So any transaction less than or equal to the $2.99 tier would be just as bad (as in, it costs you at least 30% of the list price), even if hosting was free.
> So any transaction less than or equal to the $2.99 tier would be just as bad (as in, it costs you at least 30% of the list price), even if hosting was free.
It's true that App Store has the best deal for payment processing for very low-priced apps.
But that's not truly a win for developers when the App Store itself caused the "race to the bottom". Who was selling 99 cent apps before the crap store?
I remember that if I wanted to play anything other than Snake on my Nokia, I had to pay like $5 a game. And those games were even worse than the majority of 99¢ games on the store.
You can argue lower prices lead to more crap, but it also encourages people to spend more. Most people would debate a $4.99 purchase, but think nothing of 5 99¢ purchases if done separately.
I think I agree with Lap Cat here. There's a place for cheap apps, but the problem comes for people developing productivity (or worse, vertical market) software that's going to sell "mere" thousands of copies, or tens of thousands at best, rather than hundreds of thousands or more.
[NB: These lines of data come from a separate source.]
SmNi₂P₂(102) surface in No. 139, spin-restricted by DFT-r2SCAN => surface energy σ 1.2 J m-2
Mn₂Pd₉Tl in No. 123 by DFT-r2SCAN (remark: the magnetic order is undecided) => max. atomic moment 4.17 μB, J_s 0.63 T, absolute spin polarisation at the Fermi level 36 %, energy change from FM to the most stable non-FM ordering 3 meV per magnetic atom
η-Nb₃Fe₃N in No. 227 by DFT-r2SCAN => B_0 217 GPa
Mg₂InSbO₆ in No. 146, neutral vacancy on the O sublattice (V_O), O-rich regime by DFT-r2SCAN => formation energy 4.2 eV
K2HgSnTe4 in I-42m by the study of doping limits (r²SCAN, against HSE06's band edges) => E_C − E_F at the n-type doping limit -0.31 eV
AgCrHfS₄(001) surface in No. 74 by DFT-r2SCAN => surface energy σ 0.6 J m-2
Sc₄GeN₃ in No. 194 by DFT-r2SCAN => net magnetization 0.0 μB/atom
1T-titanium(IV) sulfide by r²SCAN+D4 => crystallographic density D_x 3.18 g cm⁻³, formation energy with respect to competing phases -28 meV atom⁻¹ [lab value: density = 3.22 g/cm³ (293 K)]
r2SCAN meta-GGA run on interstitial N at the coincidence interface of tetragonal MoSi2(110) with Si-terminated 3C-SiC(111), most stable interstitial site, one solute atom per 0.71 nm², matched at 4:9 surface cells, rotated by 0.1°, SiC strained by -2% and -2.3% (remark: not checked against measurements; an idealized interface, with no sites tried inside the SiC) finished: segregation energy from the MoSi₂ lattice interior, interstitial reference site (negative = stable segregation) = -4.98 eV
r2SCAN meta-GGA run on TiTaN₂ (#141), copper diffusion via vacancies, ordered alloy, substitutional on the N site, paired with a N vacancy (remark: this method missed its lab check) finished: Q at fixed vacancy concentration = 2.34 eV
transition-state theory on optB88-vdW//r2SCAN+rVV10 run on bare W(110), reaction triazole → C2H3N3* (with its ring open; triazole = 1,2,4-triazole), 1.13 nm² cell, gas at 10 Pa (remark: r2SCAN+rVV10 missed its lab check on sticking probabilities; with estimated vibrations) finished: log10 of net reaction events per site per second at 150 °C, disregarding competing reactions = 4.5, log10 of net reaction events per site per second at 250 °C, disregarding competing reactions = 4.4, log10 of net reaction events per site per second at 350 °C, disregarding competing reactions = 4.4, log10 of net reaction events per site per second at 450 °C, disregarding competing reactions = 4.4
r2SCAN ΔSCF on r2SCAN+rVV10 geometries run on pristine Ru(0001), C atom (bonded to O and Ru, and to 3 Ru of the surface; one of 2 alike) of intact adsorbed RuCpEt(CO)2, surface coverage 0.99 nm⁻² (remark: its lab check passed, but had no case like this; at best metastable, as a reacted form is lower) finished: C 1s core-level binding energy relative to EF (calibrated against one experimental peak) = 285.32 eV
harmonic transition-state theory on RPBE//rev-vdW-DF2 run on H–O bond cleavage (OH* → H* + O*) on Si-terminated C49-TiSi₂(021) in the a < c < b axis setting finished: log₁₀ of the forward rate constant kf (s⁻¹) at 200 °C = 4.1, log₁₀ of the forward rate constant kf (s⁻¹) at 300 °C = 5.7, log₁₀ of the forward rate constant kf (s⁻¹) at 400 °C = 6.8, log10 of the reverse rate coefficient in s⁻¹ per surface site at 300 °C, for unit coverages of the reacting species = 2.6
optB88-vdW//rev-vdW-DF2 run on reaction RuI₂* → RuI* + I* on Ru/Si-terminated CsCl-type RuSi(110) (remark: the same calculation in rev-vdW-DF2 missed its lab check) finished: ETS − EIS, with the adsorbed reactant as initial state = 0.62 eV
rev-vdW-DF2 with spin-orbit coupling run on a bilayer of α-In2Se3-type Ga2S3 (fourfold side down) on α-In2Se3-type Ga2S3 (fourfold side up) in AcBbA BcCaB stacking, sites lettered from the bottom, anions in capitals (remark: not checked against measurements) finished: Ev relative to the top-surface vacuum level (maximum at k = 0.31 × ΓM from Γ) = -6.957 eV, VBM weight on layer 1 from the bottom = 2 %, VBM weight on layer 2 from the bottom = 98 %, CBM at Γ vs. vacuum (top surface) = -5.462 eV, fraction of the CBM state localized on layer 1 from the bottom = 50 %, fraction of the CBM state localized on layer 2 from the bottom = 50 %
r2SCAN meta-GGA run on ZnInGaO₄ (#160), strontium substituting for indium finished: Q_Bader(Sr), q = -1 = 1.58 e
r2SCAN meta-GGA run on rutile SnO₂, magnesium substituting for tin, q = -2 (remark: such values missed their lab check) finished: initial-state ΔEB(O 1s) w.r.t. perfect crystal (avg. of 4 atoms at r = 2.1 Å from defect center, lower-valued of 2 site types at this r) = -1.64 eV, mean O 1s BE shift vs. defect-free bulk in the initial-state approximation (2 atoms 2.1 Å from the defect centre, higher-valued of 2 groups at this distance) = -1.51 eV, mean initial-state O 1s binding energy shift of 4 atoms at 3.6 Å from the defect centre, relative to the pristine crystal = -0.68 eV
RPBE//r2SCAN+rVV10 run on bare Cu(111) surface, inhibitor layer of butanoic acid (bound by nPrCOOH → C4H7O2* + ½ H2), 1.48 nm² surface unit cell (remark: r2SCAN+rVV10 missed its lab check on layers' densities and losses) finished: ΔE_rxn per added molecule, 0 → 0.7 nm⁻² = 0.32 eV, ΔE_rxn per added molecule, 0.7 → 1.3 nm⁻² = 0.35 eV, ΔE_rxn per added molecule, 1.3 → 2 nm⁻² = 0.49 eV, ΔE_rxn per added molecule, 2 → 2.7 nm⁻² = 0.60 eV, ΔE_rxn per added molecule, 2.7 → 3.4 nm⁻² = 0.59 eV, ΔE_rxn per added molecule, 3.4 → 4 nm⁻² = 0.97 eV
r2SCAN with HSE06 band edges run on alpha-Al₂O₃, vanadium substituting for aluminum (remark: this method missed its lab check on levels) finished: ZPL position for electron capture by a center of charge +1 = 5.05 eV, dFC (electron capture, initial charge state +1) = 1.14 eV, average vibrational quantum for electron capture by a centre of charge +1 = 95 meV, lower bound to the Huang-Rhys S factor for electron capture at a centre in charge state +1 = 12.0, classical NMP barrier (e⁻ capture, initial charge state +1) = 3.36 eV, full width at half maximum of the emission band at 300 K for electron capture at charge +1 = 0.79 eV
r2SCAN+rVV10 on r2SCAN geometries run on Sb interstitial in carbon-doped oxide (SiCOH) with CH3:Si = 2:3, in charge state +2, EF = (E_VBM + E_CBM)/2, averaged over the most favourable site per cell (remark: not checked against measurements; the glass is a bond-switching model) finished: heat of solution relative to bulk Sb = 5.39 eV, incorporation energy relative to an isolated Sb atom = 2.60 eV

DFT results

compound	method	remark	log10 of the forward rate constant in s⁻¹ (200 °C)	log10 of the forward rate constant in s⁻¹ (300 °C)	log10 of the forward rate constant in s⁻¹ (400 °C)	log10 of the backward rate constant in s⁻¹ (300 °C, per site at unit coverages)	log10 of the reaction probability per collision from the gas (300 °C)
loss of one H atom from adsorbed BH₂Br to the Mo(110) surface, leaving BHBr* and H*	harmonic transition-state theory on rev-vdW-DF2	this method missed its lab check on barriers	8.6	9.5	10.1	8.2	0.0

First-principles data

1. ordered W0.5Mo0.5S2 in R3m, No. 160: DFT (LDA) calculated largest Eg near the Fermi energy 0.856 eV, calculated electronic gap between occupied and empty levels 0.856 eV; vs measured: W0.5Mo0.5S2 (alloy, P63/mmc): band gap 1.4 eV (photoluminescence at ambient conditions)
2. ordered CdS0.25Se0.75(010) surface in C2/m, No. 12, slab thickness = 3.9 Å: DFT-PBEsol specific surface energy 0.4 J/m²
3. Cu3GaTi2 in P2/m, No. 10: v2-sregTM mean density of states in a window of roughly ±0.4 eV centred on EF 0.853 states/eV per atom, spin polarisation of the electronic states near the Fermi level 8.78 %, largest on-site spin moment 0.700 Bohr magnetons
4. kesterite Cu2S4SiZn in I-4, No. 82: DFT-PBEsol hole conductivity effective mass (directional harmonic mean) 0.904 mₑ
5. TaMn4Rh in F-43m, Ru substituting for Rh, 1 in 4: AM05 (remark: doubtful: it includes the strain energy of another functional's geometry) substitution energy E_sub 0.2 eV
6. ZnGa2Se4 in P-42m, Ge substituting for Ga, 1 in 8: DFT (LDA) (remark: doubtful) total magnetic moment per cell 0.003 Bohr magnetons, largest on-site spin moment 0.000 Bohr magnetons
7. As6Ga3In4Sb in R3m, No. 160, Sb(In)⁰ defect (site 4 of 4), 42-atom cell, chemical potentials of the pure elements: DFT (LDA) (remark: doubtful: it includes the strain energy of another functional's geometry) formation energy E_f 1.7 eV
8. ZnHg2SSe2 in Cmc21: Stillinger-Weber (force field) Hill-averaged shear modulus GH 24.26 GPa, Hill-averaged Young's modulus 64.66 GPa, highest Gamma-point phonon wavenumber of the calculated cell 430.5 cm-1, VRH Poisson's ratio 0.333, longitudinal sound speed in the polycrystalline material 3.661 km s⁻¹, isotropic aggregate VS 1.834 km s⁻¹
Calculated properties

At the derived from AMSET without the carriers' screening of phonons (r²SCAN's bands fitted to HSE06's, with spin-orbit coupling), and from the phonons' Boltzmann equation (r²SCAN+rVV10) level, InNaS2 (R-3m) shows a peak n-type ZT at 900 K with the lattice thermal conductivity scaled from 300 K of 0.562.
According to derived from AMSET without the carriers' screening of phonons (r²SCAN's bands fitted to HSE06's, with spin-orbit coupling), and from the phonons' Boltzmann equation (r²SCAN), ordered MgSe0.2S0.8 (I4/mmm) has a peak n-type ZT at 900 K with the lattice thermal conductivity scaled from 300 K of 0.237.
At the derived from AMSET without the carriers' screening of phonons (r²SCAN's bands fitted to HSE06's, with spin-orbit coupling), and from the phonons' Boltzmann equation (r²SCAN) level, U2V2O11 (uranyl divanadate) (P21/c) shows a peak n-type ZT at 900 K with the lattice thermal conductivity scaled from 300 K of 0.087.
According to derived from AMSET without the carriers' screening of phonons (r²SCAN's bands fitted to HSE06's, with spin-orbit coupling), and from the phonons' Boltzmann equation (r²SCAN), SrB2O4 (strontium metaborate) (Pbcn) has a peak n-type ZT at 900 K with the lattice thermal conductivity scaled from 300 K of 0.106.
At the derived from AMSET without the carriers' screening of phonons (r²SCAN's bands fitted to HSE06's, with spin-orbit coupling), and from the phonons' Boltzmann equation (r²SCAN) level, ε-silver vanadium oxide shows a peak n-type ZT at 900 K with the lattice thermal conductivity scaled from 300 K of 0.246.
At the derived from AMSET without the carriers' screening of phonons (r²SCAN's bands fitted to HSE06's, with spin-orbit coupling), and from the phonons' Boltzmann equation (r²SCAN) level, CdZn4Se4S (Imm2) shows a peak n-type ZT at 900 K with the lattice thermal conductivity scaled from 300 K of 0.152.
According to derived from AMSET without the carriers' screening of phonons (r²SCAN's bands fitted to HSE06's, with spin-orbit coupling), and from the phonons' Boltzmann equation (r²SCAN), Al2CaSb2O7 (R32) has a peak n-type ZT at 900 K with the lattice thermal conductivity scaled from 300 K of 0.2348.
At the derived from AMSET without the carriers' screening of phonons (r²SCAN's bands fitted to HSE06's, with spin-orbit coupling), and from the phonons' Boltzmann equation (r²SCAN) level, monoclinic yttrium oxytungstate shows a peak n-type ZT at 900 K with the lattice thermal conductivity scaled from 300 K of 0.0342.
At the derived from AMSET without the carriers' screening of phonons (r²SCAN's bands fitted to HSE06's, with spin-orbit coupling), and from the phonons' Boltzmann equation (r²SCAN) level, hexagonal YGaO3 (P63cm) shows a peak n-type ZT at 900 K with the lattice thermal conductivity scaled from 300 K of 0.0517.
According to derived from AMSET without the carriers' screening of phonons (r²SCAN's bands fitted to HSE06's, with spin-orbit coupling), and from the phonons' Boltzmann equation (r²SCAN+rVV10), BeMgSe2 (I-42d) has a peak n-type ZT at 900 K with the lattice thermal conductivity scaled from 300 K of 0.129.
According to derived from AMSET without the carriers' screening of phonons (r²SCAN's bands fitted to HSE06's, with spin-orbit coupling), and from the phonons' Boltzmann equation (r²SCAN), TlGaO2 (Ima2) has a peak n-type ZT at 900 K with the lattice thermal conductivity scaled from 300 K of 0.6798.
According to derived from AMSET without the carriers' screening of phonons (r²SCAN's bands fitted to HSE06's, with spin-orbit coupling), and from the phonons' Boltzmann equation (r²SCAN+rVV10), BiSrO2Cl (Cmcm) has a peak n-type ZT at 900 K with the lattice thermal conductivity scaled from 300 K of 0.263.
At the derived from AMSET without the carriers' screening of phonons (r²SCAN's bands fitted to HSE06's, with spin-orbit coupling), and from the phonons' Boltzmann equation (r²SCAN+rVV10) level, ScY2N3 (P-3m1) shows a peak n-type ZT at 900 K with the lattice thermal conductivity scaled from 300 K of 0.335.
At the derived from AMSET without the carriers' screening of phonons (r²SCAN's bands fitted to HSE06's, with spin-orbit coupling), and from the phonons' Boltzmann equation (r²SCAN+rVV10) level, Al2BiSe4 (P4/nnc) shows a peak n-type ZT at 900 K with the lattice thermal conductivity scaled from 300 K of 0.089.
According to derived from AMSET without the carriers' screening of phonons (r²SCAN's bands fitted to HSE06's, with spin-orbit coupling), and from the phonons' Boltzmann equation (r²SCAN), zircon-type scandium vanadate has a peak n-type ZT at 900 K with the lattice thermal conductivity scaled from 300 K of 0.143.
At the derived from AMSET without the carriers' screening of phonons (r²SCAN's bands fitted to HSE06's, with spin-orbit coupling), and from the phonons' Boltzmann equation (r²SCAN) level, USc2O6 (P42/mnm) shows a peak n-type ZT at 900 K with the lattice thermal conductivity scaled from 300 K of 0.0030.
According to derived from AMSET without the carriers' screening of phonons (r²SCAN's bands fitted to HSE06's, with spin-orbit coupling), and from the phonons' Boltzmann equation (r²SCAN), ScAuS2 (R-3m) has a peak n-type ZT at 900 K with the lattice thermal conductivity scaled from 300 K of 0.631.
According to derived from AMSET without the carriers' screening of phonons (r²SCAN's bands fitted to HSE06's, with spin-orbit coupling), and from the phonons' Boltzmann equation (r²SCAN+rVV10), Mg2CdZnSe4 (I-42m) has a peak n-type ZT at 900 K with the lattice thermal conductivity scaled from 300 K of 0.174.
According to derived from AMSET without the carriers' screening of phonons (r²SCAN's bands fitted to HSE06's, with spin-orbit coupling), and from the phonons' Boltzmann equation (r²SCAN), ZnMg2BN3 (P63/mmc) has a peak n-type ZT at 900 K with the lattice thermal conductivity scaled from 300 K of 0.0338.
According to derived from AMSET without the carriers' screening of phonons (r²SCAN's bands fitted to HSE06's, with spin-orbit coupling), and from the phonons' Boltzmann equation (r²SCAN), ZnMgSeS (P3m1) has a peak n-type ZT at 900 K with the lattice thermal conductivity scaled from 300 K of 0.073.
According to derived from AMSET without the carriers' screening of phonons (r²SCAN's bands fitted to HSE06's, with spin-orbit coupling), and from the phonons' Boltzmann equation (r²SCAN+rVV10), BaSrZnP2 (Cmc21) has a peak n-type ZT at 900 K with the lattice thermal conductivity scaled from 300 K of 0.76.
At the derived from AMSET without the carriers' screening of phonons (r²SCAN's bands fitted to HSE06's, with spin-orbit coupling), and from the phonons' Boltzmann equation (r²SCAN+rVV10) level, Sr4SeS3 (C2/m) shows a peak n-type ZT at 900 K with the lattice thermal conductivity scaled from 300 K of 0.293.
At the derived from AMSET without the carriers' screening of phonons (r²SCAN's bands fitted to HSE06's, with spin-orbit coupling), and from the phonons' Boltzmann equation (r²SCAN+rVV10) level, Zn2MgSe3 (Imm2) shows a peak n-type ZT at 900 K with the lattice thermal conductivity scaled from 300 K of 0.106.
At the derived from AMSET without the carriers' screening of phonons (r²SCAN's bands fitted to HSE06's, with spin-orbit coupling), and from the phonons' Boltzmann equation (r²SCAN) level, Sc4Al4O11 (P1) shows a peak n-type ZT at 900 K with the lattice thermal conductivity scaled from 300 K of 0.039.
According to derived from AMSET without the carriers' screening of phonons (r²SCAN's bands fitted to HSE06's, with spin-orbit coupling), and from the phonons' Boltzmann equation (r²SCAN), SnBe2SiSb4 (I-4) has a peak n-type ZT at 900 K with the lattice thermal conductivity scaled from 300 K of 0.387.
At the derived from AMSET without the carriers' screening of phonons (r²SCAN's bands fitted to HSE06's, with spin-orbit coupling), and from the phonons' Boltzmann equation (r²SCAN) level, ZnMg5O6 (C2/m) shows a peak n-type ZT at 900 K with the lattice thermal conductivity scaled from 300 K of 0.0334.
At the derived from AMSET without the carriers' screening of phonons (r²SCAN's bands fitted to HSE06's, with spin-orbit coupling), and from the phonons' Boltzmann equation (r²SCAN) level, ZnGa2GeN4 (I-42m) shows a peak n-type ZT at 900 K with the lattice thermal conductivity scaled from 300 K of 0.0167.
At the derived from AMSET without the carriers' screening of phonons (r²SCAN's bands fitted to HSE06's, with spin-orbit coupling), and from the phonons' Boltzmann equation (r²SCAN+rVV10) level, In5TlS6 (P21/m) shows a peak n-type ZT at 900 K with the lattice thermal conductivity scaled from 300 K of 0.718.
According to derived from AMSET without the carriers' screening of phonons (r²SCAN's bands fitted to HSE06's, with spin-orbit coupling), and from the phonons' Boltzmann equation (r²SCAN+rVV10), spinel cadmium indium sulfide has a peak n-type ZT at 900 K with the lattice thermal conductivity scaled from 300 K of 0.197.
According to derived from AMSET without the carriers' screening of phonons (r²SCAN's bands fitted to HSE06's, with spin-orbit coupling), and from the phonons' Boltzmann equation (r²SCAN+U), Cu2Cd3(AsO4)4 (P1) has a peak n-type ZT at 900 K with the lattice thermal conductivity scaled from 300 K of 0.0368.
According to derived from AMSET without the carriers' screening of phonons (r²SCAN's bands fitted to HSE06's, with spin-orbit coupling), and from the phonons' Boltzmann equation (r²SCAN+rVV10), SnGeO3 (R-3) has a peak n-type ZT at 900 K with the lattice thermal conductivity scaled from 300 K of 0.1.
At the derived from AMSET without the carriers' screening of phonons (r²SCAN's bands fitted to HSE06's, with spin-orbit coupling), and from the phonons' Boltzmann equation (r²SCAN) level, rock-salt calcium polonide shows a peak n-type ZT at 900 K with the lattice thermal conductivity scaled from 300 K of 0.509.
{"formula": "TaWSe3S", "sg": "No. 6", "case": "(001)-plane biaxial strain: -1.5%", "xc": "rVV10", "remark": "doubtful: the cells may differ in a second way, such as a distortion that only some of them made, so their differences needn't come from the stated change; without LO-TO splitting", "highest Γ-point phonon frequency [cm-1]": 346}
{"formula": "Mg2Co3As", "sg": "No. 166", "xc": "SevenNet-0 (machine-learned potential)", "remark": "without LO-TO splitting", "highest Γ-point phonon frequency [cm-1]": 377}
{"formula": "In2Al5As4Sb3", "sg": "R3m", "xc": "DFT-PBEsol", "Voigt–Reuss–Hill shear modulus [GPa]": 28.82, "Young's modulus (Voigt–Reuss–Hill average) [GPa]": 74.06, "single-crystal elastic constant C11 [GPa]": 99.58, "single-crystal elastic constant C12 [GPa]": 38.36, "single-crystal elastic constant C13 [GPa]": 32.00, "single-crystal elastic constant C33 [GPa]": 112.9}
{"formula": "Al5P4As", "sg": "Imm2", "xc": "DFT-PBEsol", "remark": "doubtful", "effective mass of electrons [m0]": 0.31}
Simulation summary

Within vdW-DF-cx, In₂Sn₂Te₃ (space group R3̄m, No. 166) is found to have a ΔE_f of -0.24 eV per atom. A (311)-oriented surface of AgTe (space group Fm3̄m, No. 225) was studied in r2SCAN+rVV10, where its specific surface energy equals 0.48 J m-2. SrC6Br (space group P-6m2) was studied in DFT (r2SCAN), where its net magnetic moment μ equals 0.00 μB per atom. Y3ZrO (space group Pm-3m) was studied in DFT (r2SCAN), where its ρ equals 5.32 g/cm^3, its energy above the lowest-energy combination of other phases equals 127 meV per atom, its atomization energy per atom equals 5.34 eV per atom and its Fermi-level density of states equals 0.73 per eV per atom. Within HSE06+D3, AsCd₂I (space group Pmc2₁, No. 26) is found to have an average volume per atom of 31.8 Å³ per atom. Mg2SeS (space group Pna21) was studied in hybrid DFT (HSE06), where its a-axis lattice thermal conductivity at 300 K (BTE, HSE06) equals 10.51 W/m·K, its BTE-calculated LTC along the b axis at 300 K using HSE06 equals 10.26 W/m·K, its phonon thermal conductivity along c at 300 K from Boltzmann transport calculations with the HSE06 hybrid functional equals 11.46 W/m·K, its thermal-conductivity-weighted median phonon mean free path at 300 K from HSE06 BTE calculations equals 104.3 nm, its average isotopically pure lattice thermal conductivity at 300 K (BTE, HSE06) equals 11.26 W/m·K and its fraction of the scattering of heat-carrying phonons arising from four-phonon (4ph) processes in an HSE06 Boltzmann transport calculation at 300 K equals 8.9 %. GaMg₃N₃ (space group P2/m, No. 10) was studied in HSEsol, where its ΔE_f equals -0.78 eV per atom. Within DFT (r2SCAN), the (11-20) surface of K3Zn7InSn6Sb10 (space group R3c) is found to have a specific surface energy of 0.35 J m-2. Within DFT (r2SCAN), iridium diphosphide (IrP₂) (space group Fdd2, No. 43) is found to have a net magnetic moment μ of 0.00 μB per atom. AuBiNa₄ (space group I4₁/amd, No. 141) was studied in DFT (r2SCAN), where its ρ equals 4.34 g/cm^3, its energy above the lowest-energy combination of other phases equals 111 meV per atom and its atomization energy per atom equals 2.02 eV per atom. w-BN (space group P63mc) (temperature: 300) was studied in hybrid DFT (HSE06), where its phonon thermal conductivity along c at 300 K from Boltzmann transport calculations with the HSE06 hybrid functional equals 726.50 W/m·K and its HSE06 isotope effect P = κ_pure/κ_nat − 1 on the lattice thermal conductivity at 300 K equals 91.0 %. In experiments on BN (hexagonal, P63/mmc), the thermal conductivity is 1.7 W/(m K) (polycrystal, along c, 298 K, pyrolytic BN, textured). Within PBEsol, from the Fermi surface, Nd2BiO2 (space group I4/mmm) is found to have a mean free-carrier plasma frequency ω_pl of 4.29 eV. BiMg₃Sm (space group P4/nmm, No. 129) was studied in DFT (PBEsol), where its rigidity modulus equals 17 GPa and its Young's modulus equals 45 GPa. Within r2SCAN+U, CuCmO₂ (space group R3̄m, No. 166) (temperature: 300, grain: 50) (remark: without scattering by spins) is found to have a maximum directional κ_L at 300 K from the r2SCAN+U phonon Boltzmann transport equation of 4.79 W/m·K, a directionally averaged isotopically pure lattice thermal conductivity κ_lat at 300 K from the Boltzmann transport equation with r²SCAN+U of 4.78 W/m·K, an a-axis lattice thermal conductivity κ_lat at 300 K (r2SCAN+U, phonon BTE) of 4.79 W/m·K, a r2SCAN+U phonon thermal conductivity in the b direction at 300 K from the Boltzmann transport equation of 4.79 W/m·K and a phonon thermal conductivity in the c direction at 300 K from the BTE with r2SCAN+U force constants of 4.69 W/m·K. CdGaMg₂ (space group I4/mcm, No. 140) was studied in DFT (r2SCAN), where its net magnetic moment μ equals 0.00 μB per atom. AlAsBeSe (space group Pmn2₁, No. 31) was studied in r2SCAN+rVV10, where its average volume per atom equals 19.9 Å³ per atom. Within r2SCAN+rVV10, a (0001)-oriented surface of C₆Ca₂Zn (space group P3̄m1, No. 164) is found to have a specific surface energy of 0.56 J m-2. Within r2SCAN+U, GaK₄NaO₁₄V₄ (space group P4̄, No. 81) is found to have a B_0 of 35 GPa. Zn3BeSi2O8 (space group R3) was studied in hybrid DFT (HSE06), where its computed E_g^dir equals 5.40 eV. Within r2SCAN+U, CaCuO₆Pt₂ (space group C2/m, No. 12) is found to have a B_0 of 100 GPa. Within r2SCAN+rVV10, AgCd₂GaS₂Se₂ (space group Cm, No. 8) is found to have a ρ of 5.26 g/cm^3, an energy above the lowest-energy combination of other phases of 84 meV per atom and an atomization energy per atom of 3.14 eV per atom. A (101)-oriented surface of Al₃Mg₂Si₅ (space group P4/mmm, No. 123) was studied in DFT (r2SCAN), where its work function equals 4.05 eV. orange HgI2 (space group P42/nmc) was studied in a photodiode's simulation (drift-diffusion, with HSE06's gap and AMSET on r2SCAN's bands), where its photodiode cut-off frequency equals 1.92 GHz, its product of 3 dB bandwidth and QE equals 1.92 GHz, its saturation photocurrent density equals 88.5 A/cm² and its quantum efficiency at a wavelength of 355 nm equals 100 %. FeKO₄Pt (space group P2₁/m, No. 11) was studied in r2SCAN+U, where its max. atomic moment equals 4.00 μ_B, its magnetization equals 0.00 T and its energetic preference for ferromagnetism over the lowest-lying alternative ordering equals -2 meV per magnetic atom. Al₃F₁₂MgNO (space group R3m, No. 160) was studied in a learned potential, harmonic, on a structure that the potential relaxed and DFT didn't, where its frequency of the softest zone-centre optic mode with a machine-learning interatomic potential (negative when imaginary) equals 57 cm⁻¹, its maximum phonon frequency at Γ from a machine-learned interatomic potential (no NAC) equals 2423 cm⁻¹, its lowest phonon frequency at cell-doubling wavevectors from a machine-learning potential (negative if imaginary) equals 42 cm⁻¹, its wavenumber of the largest imaginary mode from a machine-learned force field (written as negative, 0 if absent) equals 0 cm⁻¹, its maximum phonon frequency (machine-learning potential) equals 2428 cm⁻¹ and its first moment of the normalised phonon DOS from a machine-learned potential equals 387 cm⁻¹. Within r2SCAN+U, O₄PbTl₂V (space group Pnma, No. 62) is found to have a B_0 of 15 GPa. AlTi(BO3)2 (space group P2/c) was studied in r2SCAN+U (remark: the magnetic order is undecided), where its max. atomic moment equals 0.73 μ_B, its magnetization equals 0.13 T and its energetic preference for ferromagnetism over the lowest-lying alternative ordering equals 0.0 meV per magnetic atom. N₂NaO₂Sc₂Zr (space group P6₃/mmc, No. 194) was studied in r2SCAN+rVV10, where its rigidity modulus equals 111 GPa and its Young's modulus equals 271 GPa. Within r2SCAN+U, Ca2Fe3Sb(PO4)6 (space group R3) (remark: without scattering by spins) is found to have an a-axis lattice thermal conductivity κ_lat at 300 K (r2SCAN+U, phonon BTE) of 1.47 W/m·K, a r2SCAN+U phonon thermal conductivity in the b direction at 300 K from the Boltzmann transport equation of 1.47 W/m·K, a phonon thermal conductivity in the c direction at 300 K from the BTE with r2SCAN+U force constants of 1.17 W/m·K, a maximum directional κ_L at 300 K from the r2SCAN+U phonon Boltzmann transport equation of 1.47 W/m·K and a directionally averaged isotopically pure lattice thermal conductivity κ_lat at 300 K from the Boltzmann transport equation with r²SCAN+U of 1.37 W/m·K. WSiP3 (space group R-3m) was studied in rev-vdW-DF2, where its net magnetic moment μ equals 0.00 μB per atom. Within DFT (r2SCAN), Mg₅Sb₁₂Sn₆Zn (space group I4̄, No. 82) is found to have an average volume per atom of 34.2 Å³ per atom. Ti2O3 (space group Pbcn) was studied in r2SCAN+U, where its ΔE_f equals -3.13 eV per atom. In experiments on Ti2O3 (β, R-3c), the formation enthalpy is -1520.9 kJ/mol (298 K).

If you sell 10,000 copies at $50 a copy, you've grossed well over a quarter-million even subtracting Apple's 30% -- but if you're selling on a platform where it's hard to price anything over $5, you may have a problem, because one-tenth the price is probably not going to translate to ten times the sales.
Those kinds of apps today tend to be part of a SaaS service and listed as Free in the App Store. Provided it’s B2B and not B2C - and you do signups and payments on your own website - then you’re exempt from the self-service signup (and 30% tax) requirements.
The catch is that as you get bigger and seem more B2C than B2B then Apple might start to take notice (see: Hey e-mail).
Well, I was thinking of things like media editing (or specialized text editing) and other apps, not all of which work well in a true SaaS model. On the other hand, it's significant that more and more of those have moved toward a subscription model...
I did that. Kagi.com was my payment… handler?
https://web.archive.org/web/20100303221537/http://www.kagi.c...
$0.75 + (5…8)%
So any transaction less than or equal to the $2.99 tier would be just as bad (as in, it costs you at least 30% of the list price), even if hosting was free.